March 12, 2020

149. Charting a Geographer's Career with Ron Grim

149. Charting a Geographer's Career with Ron Grim

Dr. Ron Grim has been a geographer for over 40 years. After receiving his PhD from the University of Maryland, Ron embarked on a career that included stops at the National Archives of the United States, the Library of Congress, and the Leventhal Map and Education Center at the Boston Public Library.

On today’s episode, Ron joins Jim Ambuske to discuss his long career as a geographer working with maps at these prestigious institutions. Geography is the study of humanity’s relationship with the Earth and its landscape, something that maps help to illuminate. As you’ll hear, maps are powerful teaching tools that can help us understand our place in the world, or at least the way we imagine it.

Ron is helping the Washington Library evaluate its recently acquired Richard H. Brown Revolutionary War Map Collection. We’ve been fortunate to benefit from his expertise, just as others have over the last four decades.

And be sure to stick around until the end of today’s show. Ron and Jim discuss a criminal caper involving a nefarious map dealer and how Ron’s detective work led to the recovery of a map by Samuel de Champlain.

About Our Guest:

Ron Grim is a graduate of the University of Maryland where he received his Ph.D. in Historical Geography.
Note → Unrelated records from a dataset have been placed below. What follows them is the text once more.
Simulation summary

At the DD-RSH-CAM level, a Bi-on-Mg antisite (Bi_{Mg}) in BiMgVO₅ in P2₁/c shows a transition level above valence band (+1/0) of 3.80 eV and a transition level below conduction band (+1/0) of 1.84 eV.

Experimentally, Mn (I-43m) has a work function of 3.9 eV (polycrystal, preferred literature value). According to r2SCAN, a (211)-oriented surface of Mn in I4̄3m (Mn (out of 6 Mn) termination above Mn) has a work function of 3.8 eV.

According to r²SCAN with HSE06 band edges, the Y self-interstitial (Yᵢ) in pyrochlore Y₂Ge₂O₇ (remark: further charges may be stable) has a zero phonon line (hole capture at charge +2) of 3.11 eV, a relaxation energy (hole capture at charge +2) of 0.53 eV, an emission peak if radiative (hole capture at charge +2) of 2.58 eV and an emission width at 300 K (hole capture at charge +2) of 0.60 eV.

According to r2SCAN, a (110)-oriented surface of YVO₂(SeO₃)₂ in Aem2 (O termination above O and O) has a filled surface states above valence top of 0.23 eV, an empty surface states below conduction bottom of 0.12 eV and a tensile surface stress averaged over directions of 0.4 N/m.

At the r2SCAN level, the (02-21) surface of BaGe7P12 in R-3 (ending in half a plane of Ge over P) shows a work function of 5.0 eV.

At the r2SCAN level, a (110)-oriented surface of tetragonal spinel CuMn₂O₄ (Cu termination above 2 O and, on the other side, 2 O termination above 2 Mn) shows a mean surface energy of 0.62 J/m² and a mean tensile surface stress averaged over directions of 1.7 N/m.

At the r²SCAN with HSE06 band edges level, substitutional Eu on the Sr site (Eu_{Sr}) in Ba₂SrWO₆ in R3̄ (at the chemical potential limit most favorable to the defect) (remark: Its formation energy is below zero at every Fermi level, so either the crystal takes up this defect in bulk, or a competing phase that would limit it isn't listed) shows a formation energy with Fermi level in mid gap of -1.16 eV.

According to r²SCAN with HSE06 band edges, interstitial N in Li8N2Te in I41md has a transition level above valence band (-1/-2) of 2.90 eV, a transition level below conduction band (-1/-2) of 0.49 eV, a transition level above valence band (-2/-3) of 3.16 eV and a transition level below conduction band (-2/-3) of 0.23 eV.

According to r2SCAN, a (112̄0)-oriented surface of SrTiSi₃O₉ in P6̄c2 (O termination above half a plane of Si₂O₆, Si and 2 O) has an outer atoms move out from slab middle (O) of 0.96 Å.

According to r2SCAN, the (11-2) surface of Ca4ZrTi3Si4O20 in P-1 (ending in 4 O over 4 O and Ca4ZrTi3Si4O4) has a surface energy of 0.8 J/m².

At the HSE06 level, the Al self-interstitial (Alᵢ) in half-Heusler LiAlGe (remark: further charges may be stable) shows a transition level above valence band (+1/0) of 0.40 eV and a transition level below conduction band (+1/0) of 0.01 eV.

According to r2SCAN, a (011̄)-oriented surface of Gd₅Y₁₁O₂₄ in P1 (O termination above GdO, O and Y₂O, from the bulk band edges) has an electron affinity of 0.8 eV.

According to r²SCAN+rVV10, the (112) surface of InSn2Sb in I-42d (ending in 2 Sn over InSb) has a work function of 4.3 eV.

According to r2SCAN, the neutral vacancy (V_{Zr}) in ω-Zr in P6/mmm (Wyckoff position 2d (1/3, 2/3, 0.5), Zr-rich conditions) has a unrelaxed formation energy of 2.35 eV and a change of net moment of 0.0 μB.

According to r²SCAN with HSE06 band edges, substitutional N on the S site (N_{S}) in CaB₄S₇ in Pmn2₁ (crystallographic site 4b, atomic coordinates (0.24, 0.84, 0.51)) (remark: further charges may be stable) has a zero phonon line (electron capture at charge 0) of 3.19 eV, a relaxation energy (electron capture at charge 0) of 0.39 eV, a mean phonon energy (electron capture at charge 0) of 51 meV, a lower bound on the Huang Rhys factor (electron capture at charge 0) of 7.6, a classical barrier to nonradiative capture (electron capture at charge 0) of 5.02 eV and an emission peak if radiative (electron capture at charge 0) of 2.80 eV.

According to r2SCAN, the (101) surface of URuSb2 in P4/nmm (ending in Sb over RuSb) has a moment within spheres of topmost atoms (U) of 2.37 μB.

According to HSE06, a (010)-oriented surface of Sc₂Se₃ in Fddd (Sc₂Se₃ termination above Sc₂Se₃, from the bulk band edges) has an electron affinity of 4.3 eV.

At the DD-RSH-CAM level, a S-on-Hg antisite (S_{Hg}) in HgCd₂S₃ in Cmc2₁ shows a transition level above valence band (+2/+1) of 0.29 eV, a transition level below conduction band (+2/+1) of 1.77 eV, a transition level above valence band (+1/0) of 1.09 eV, a transition level below conduction band (+1/0) of 0.97 eV, a transition level above valence band (0/-1) of 1.86 eV and a transition level below conduction band (0/-1) of 0.20 eV.

At the PBE0 level, In on Sn's site next to N on O's site in rutile SnO2 in P42/mnm (remark: In_Sn–N_O(+4) may not be converged) shows a transition level above valence band (+4/+3) of 1.56 eV.

According to HSE06, the C–Zn complex (C_{Al}–Zn_{Al}) in alpha-Al₂O₃ (remark: C_Al–Zn_Al(-3) has rearranged away from the named sites; the host may rearrange around C_Al–Zn_Al(-3)) has a transition level above valence band (-2/-3) of 6.07 eV and a transition level below conduction band (-2/-3) of 2.04 eV.

At the r²SCAN+U level, a (011̄2)-oriented surface of AgCoF₃ in R3̄c (F termination above Co, from the bulk band edges) shows an electron affinity of 4.1 eV.

According to r2SCAN, a (112̄0)-oriented surface of Bi₆TeO₁₂ in R3̄ (Bi termination above O and O) has a surface energy of 0.3 J/m².

At the r²SCAN+rVV10 with HSE06 band edges level, the Te self-interstitial (Teᵢ) in CsNaTe in P4/nmm (at the chemical potential limit most favorable to the defect) (remark: further charges may be stable) shows a formation energy with Fermi level in mid gap of 1.14 eV.

At the r2SCAN level, a (110)-oriented surface of Ca₂NbN₃ in C2/c (Ca termination above N and Ca) shows an empty surface states below conduction bottom of 0.23 eV and a tensile surface stress averaged over directions of 0.8 N/m.

According to r²SCAN+U, a (010)-oriented surface of NiV₂Te₂O₁₀ in P1̄ (Te termination above O) has a surface energy of 0.7 J/m².

According to r²SCAN+U, Ba₃Mo₂O₂(PO₄)₄ in P1̄ has an energy above hull of 0.0 meV/atom and a density of 4.29 g/cm³.

According to HSE06, a (101̄)-oriented surface of Ba₂V₃O₉ in P2₁ (O (out of BaO) termination above Ba (out of BaO) and O, from the bulk band edges) has an electron affinity of 3.0 eV.

According to r²SCAN+rVV10, a (102)-oriented surface of BiInS₃ in Pnma (S termination above Bi) has a surface energy of 0.5 J/m².

At the r2SCAN level, a (101̄1)-oriented surface of YNi₄B in P6/mmm (half a plane of Y termination above Ni) shows a tensile surface stress averaged over directions of 1.7 N/m.

At the HSE06 level, a (100)-oriented surface of KAgF₄ in I4/mcm (2 F termination above KAg, from the bulk band edges) shows an electron affinity of 5.9 eV.

At the r²SCAN with HSE06 band edges level, substitutional La on the Sr site (La_{Sr}) in ordered Sr₀.₂₅Ca₀.₇₅HfO₃ in Pm (at the chemical potential limit most favorable to the defect) (remark: further charges may be stable) shows a formation energy with Fermi level at valence band top (charge +1) of -4.87 eV and a formation energy with Fermi level at valence band top (charge -1) of 6.90 eV.

At the r2SCAN level, a (201)-oriented surface of melilite-type Pr₂Be₂GeO₇ (half a plane of O termination above half a plane of O and O, from the bulk band edges) (remark: 4f levels left out) shows an ionization energy of 6.3 eV.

He is Curator of Maps Emeritus at the Norman B. Leventhal Map and Education Center at the Boston Public Library. He joined the Leventhal Center in January 2005 after a three-decade career working with maps at the National Archives and the Library of Congress. He has curated a number of major exhibitions, including “Rivers, Edens, Empires: Lewis & Clark and the Revealing of America” (Library of Congress, 2003) and “We Are One: Mapping America’s Road from Revolution to Independence” (Leventhal Center, 2015).

About Our Host:

Jim Ambuske, Ph.D. leads the Center for Digital History at the Washington Library. A historian of the American Revolution, Scotland, and the British Atlantic World, Ambuske graduated from the University of Virginia in 2016. He is a former Farmer Postdoctoral Fellow in Digital Humanities at the University of Virginia Law Library. At UVA Law, Ambuske co-directed the 1828 Catalogue Project and the Scottish Court of Session Project.  He is currently at work on a book about emigration from Scotland in the era of the American Revolution as well as a chapter on Scottish loyalism during the American Revolution for a volume to be published by the University of Edinburgh Press.